Peering/Transit eBGP sessions -pet or cattle?
Hi, Would like to take a poll on whether you folks tend to treat your transit/peering connections (BGP sessions in particular) as pets or rather as cattle. And I appreciate the answer could differ for transit vs peering connections. However, I'd like to ask this question through a lens of redundant vs non-redundant Internet edge devices. To explain, a. The "pet" case: Would you rather try improving the failure rate of your transit/peering connections by using resilient Control-Plane (REs/RSPs/RPs) or even designing these as link bundles over separate cards and optical modules? Is this on the bases that doesn't matter how hard you try on your end (i.e. distribute your traffic to multitude of transit and peering connections or use BFD or even BGP-PIC Edge to shuffle thing around fast, any disruption to the eBGP session itself will still hurt you in some way, (i.e. at least some partial outage for some proportion of the traffic for not insignificant period of time) until things converge in direction from The Internet back to you. b. The "cattle" case: Or would you instead rely on small-ish non-redundant HW at your internet edge rather than trying to enhance MTBF with big chassis full of redundant HW? Is this cause eventually the MTBF figure for a particular transit/peering eBGP session boils down to the MTBF of the single card or even single optical module hosting the link, (and creating bundles over separate cards -well you can never be quite sure how the setup looks like on the other end of that connection)? Or is it because the effects of a smaller/non-resilient border edge device failure is not that bad in your particular (maybe horizontally scaled) setup? Would appreciate any pointers, thank you. Thank you adam
No matter how much money you put into your peering router, the session will be no more stable that whatever the peer did to their end. Plus at some point you will need to reboot due to software upgrade or other reasons. If you care at all, you should be doing redundancy by having multiple locations, multiple routers. You can then save the money spent on each router, because a router failure will not cause any change on what the internet sees through BGP. Also transits are way more important than peers. Loosing a transit will cause massive route changes around the globe and it will take a few minutes to stabilize. Loosing a peer usually just means the peer switches to the transit route, that they already had available. Peers are not equal. You may want to ensure redundancy to your biggest peers, while the small fish will be fine without. To be explicit: Router R1 has connections to transits T1 and T2. Router R2 also has connections to the same transits T1 and T2. When router R1 goes down, only small internal changes at T1 and T2 happens. Nobody notices and the recovery is sub second. Peers are less important: R1 has connection to internet exchange IE1 and R2 to a different internet exchange IE2. When R1 goes down the small peers at IE1 are lost but will quickly reroute through transit. Large peers may be present at both internet exchanges and so will instantly switch the traffic to IE2. Regards, Baldur On Mon, Feb 10, 2020 at 1:38 PM <adamv0025@netconsultings.com> wrote:
Hi,
Would like to take a poll on whether you folks tend to treat your transit/peering connections (BGP sessions in particular) as pets or rather as cattle.

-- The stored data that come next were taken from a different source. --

At the PBEsol level, iron monoxide (space group Fm-3m) (initial structure: rock salt) shows an electronic DOS in a window of about ±0.2 eV centered on the Fermi energy of 0.654 states/eV per atom, an average band velocity magnitude at EF of 3.127 10⁵ m/s, a spin polarisation in the vicinity of the Fermi level of -93.16 % and a largest local magnetic moment (spin contribution) of 3.604 μB. In the lab, it shows an ordered moment of 4.03 μB (for Fe, for the composition Fe₀.₉₉O, at 8 K, by neutron diffraction, on a powder).
At the r2SCAN level, AlBNP (space group P-6m2) (+2% uniaxial strain along [11-20], other dimensions held) shows a theoretical smallest direct gap of 0.631 eV.
According to GLLB-SC, BST 50/50 (space group I4mm) (remark: doubtful) has a harmonic average of the effective mass of holes over crystal directions of 1.383 mₑ.
At the CHGNet 0.3.0 (machine-learned potential) level, NbTaAg2O6 (space group R3) (+0.8% (11-20) biaxial strain) shows a strain energy Es of 0.755 meV atom⁻¹ and an average in-plane stress (tensile positive) of 1.163 GPa.
At the PBE+D3(BJ) level, WMoTe4 (space group P21/m) shows a formation enthalpy of -0.18 eV/atom.
At the PBE level, SiGeC14 (space group Imm2) (under biaxial strain of +1.5% in the (100) plane, other dimensions fixed) shows an average nearest-neighbor distance of 1.615 Å, a smallest first-neighbour distance of silicon of 1.768 Å and a distance from silicon to the furthest atom in its first coordination sphere of 1.824 Å.
At the GFN1-xTB (tight binding) level, rock-salt AgCl (space group Fm-3m) (+1% biaxial strain in the (001) plane, other dimensions held) shows a harmonic average of the effective mass of holes over crystal directions of 0.980 mₑ, a strain energy Es of 1.924 meV atom⁻¹ and an average in-plane stress (tensile positive) of 1.367 GPa.
At the PBE+U level, ReEu3B7 (space group Cmcm) shows a formation enthalpy of -0.10 eV/atom.
At the PET-MAD-S 1.6 (machine-learned potential) level, cubic double perovskite strontium magnesium tungstate (+2.4% (001) biaxial strain) shows a mean atomic volume of 12.8 A^3/atom.
At the PBEsol level, Zr5SiN8 (space group I-4) shows a formation enthalpy of -1.39 eV/atom.
At the PBEsol level, VZrN2 (space group P4/mmm) (under uniaxial strain of +2.25% in the [110] direction) shows a mean atomic volume of 10.5 A^3/atom.
At the r2SCAN level, TaHfN2 (space group Amm2) (under uniaxial strain of +1% in the [001] direction) shows a mean atomic volume of 11.1 A^3/atom.
According to PBEsol, Ni2CoFe (space group Pmma) (-1.6% (001) biaxial strain) has a distance from cobalt to the furthest atom in its first coordination sphere of 2.498 Å and an out-of-plane strain normal to (001) of 1.223 %.
At the WC level, natroxalate (NaCO2) shows a mean atomic volume of 11.9 A^3/atom. In the lab, NaCO2 (P21/c) shows a volume of 11.92 Å³/atom (295 K, diffraction).
According to PBEsol, NiCoF4 (space group Cmmm) (+1.2% (001) biaxial strain) has a total magnetic moment per atom of 0.17 μB/atom.
According to MS2, Au2PbSnTe4 (space group I-4) (remark: doubtful) has an electronic DOS in a window of about ±0.2 eV centered on the Fermi energy of 0.212 states/eV per atom.
According to PBEsol, AgCs2SbF6 (space group Fm-3m) has a mean atomic volume of 19.5 A^3/atom.
According to PET-MAD-S 1.6 (machine-learned potential), NbTi (space group Pmmn) has a mean atomic volume of 17.8 A^3/atom.
According to PBEsol, Ni3Ru3WTi (space group Pmm2) has an electronic DOS in a window of about ±0.2 eV centered on the Fermi energy of 0.962 states/eV per atom.
According to PBE+D3(BJ), AlGaIn2Sb4 (space group P-4m2) has a mean atomic volume of 31.7 A^3/atom.
At the PBE level, MoTiN2 (space group P-3m1) (in the unit cell of HfMoN2) (remark: doubtful) shows an average band velocity magnitude at EF of 3.033 10⁵ m/s.
At the PBE+D3(BJ) level, an atomically thin sheet of BiPS3 shows an ionization energy of 5.57 eV.
At the PBEsol level, AgCuMn2As2 (space group Pmm2) shows a mean atomic volume of 14.9 A^3/atom.
At the GLLB-SC level, paraelectric lithium metaniobate (remark: doubtful) shows a harmonic average of the effective mass of holes over crystal directions of 2.157 mₑ.
At the LDA level, Ga2PBi (space group R3m) (under uniaxial strain of -1% in the [0001] direction) shows an electronic DOS in a window of about ±0.2 eV centered on the Fermi energy of 0.119 states/eV per atom, a strain energy Es of 0.735 meV atom⁻¹ and a uniaxial stress (tension positive) of -1.038 GPa.
According to r²SCAN+rVV10, LiPbN (space group P42/mmc) (at 3 GPa) has an electronic DOS in a window of about ±0.2 eV centered on the Fermi energy of 0.221 states/eV per atom.
According to HSE03, silver tantalate (space group R-3c) has a theoretical band gap of 3.06 eV.
According to TPSS, B2 TiCo (space group Pm-3m) (remark: doubtful) has a spin polarisation in the vicinity of the Fermi level of 67.76 %.
According to PBE+D3(BJ), ReWS2Se2 (space group P3m1) has a density of 8.997 g/cc, an average nearest-neighbor distance of 2.441 Å, a lattice parameter a of 3.185 Å, a unit-cell parameter c of 12.44 Å and an average distance from the W site to its 6 nearest neighbors of 2.468 Å.
At the optB88-vdW level, tetragonal lead titanium oxide (space group P4mm) shows a mean atomic volume of 13.7 A^3/atom. Experiment gives PbTiO3 (P4mm) a volume of 12.66 Å³/atom (90 K, diffraction).
According to HSEsol, SnHf2SiO8 (space group I-4m2) has a theoretical band gap of 5.22 eV.
According to PBE, TaLi2PO6 (space group P4/m) has a density of 5.503 g/cc, an average nearest-neighbor distance of 1.887 Å, a lattice parameter a of 5.023 Å, a unit-cell parameter c of 3.848 Å and an average distance from the P site to its 6 nearest neighbors of 1.758 Å.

And I appreciate the answer could differ for transit vs peering connections.
However, I’d like to ask this question through a lens of redundant vs non-redundant Internet edge devices.
To explain,
1. The “pet” case:
Would you rather try improving the failure rate of your transit/peering connections by using resilient Control-Plane (REs/RSPs/RPs) or even designing these as link bundles over separate cards and optical modules?
Is this on the bases that doesn’t matter how hard you try on your end (i.e. distribute your traffic to multitude of transit and peering connections or use BFD or even BGP-PIC Edge to shuffle thing around fast, any disruption to the eBGP session itself will still hurt you in some way, (i.e. at least some partial outage for some proportion of the traffic for not insignificant period of time) until things converge in direction from The Internet back to you.
1. The “cattle” case:
Or would you instead rely on small-ish non-redundant HW at your internet edge rather than trying to enhance MTBF with big chassis full of redundant HW?
Is this cause eventually the MTBF figure for a particular transit/peering eBGP session boils down to the MTBF of the single card or even single optical module hosting the link, (and creating bundles over separate cards -well you can never be quite sure how the setup looks like on the other end of that connection)?
Or is it because the effects of a smaller/non-resilient border edge device failure is not that bad in your particular (maybe horizontally scaled) setup?
Would appreciate any pointers, thank you.
Thank you
adam
Baldur Norddahl Sent: Monday, February 10, 2020 3:06 PM
No matter how much money you put into your peering router, the session will be no more stable that whatever the peer did to their end.
Agreed, that's a fair point,
Plus at some point you will need to reboot due to software upgrade or other reasons.
There are ways of draining traffic for planned maintenance.
If you care at all, you should be doing redundancy by having multiple locations, multiple routers. You can then save the money spent on each router, because a router failure will not cause any change on what the internet sees through BGP.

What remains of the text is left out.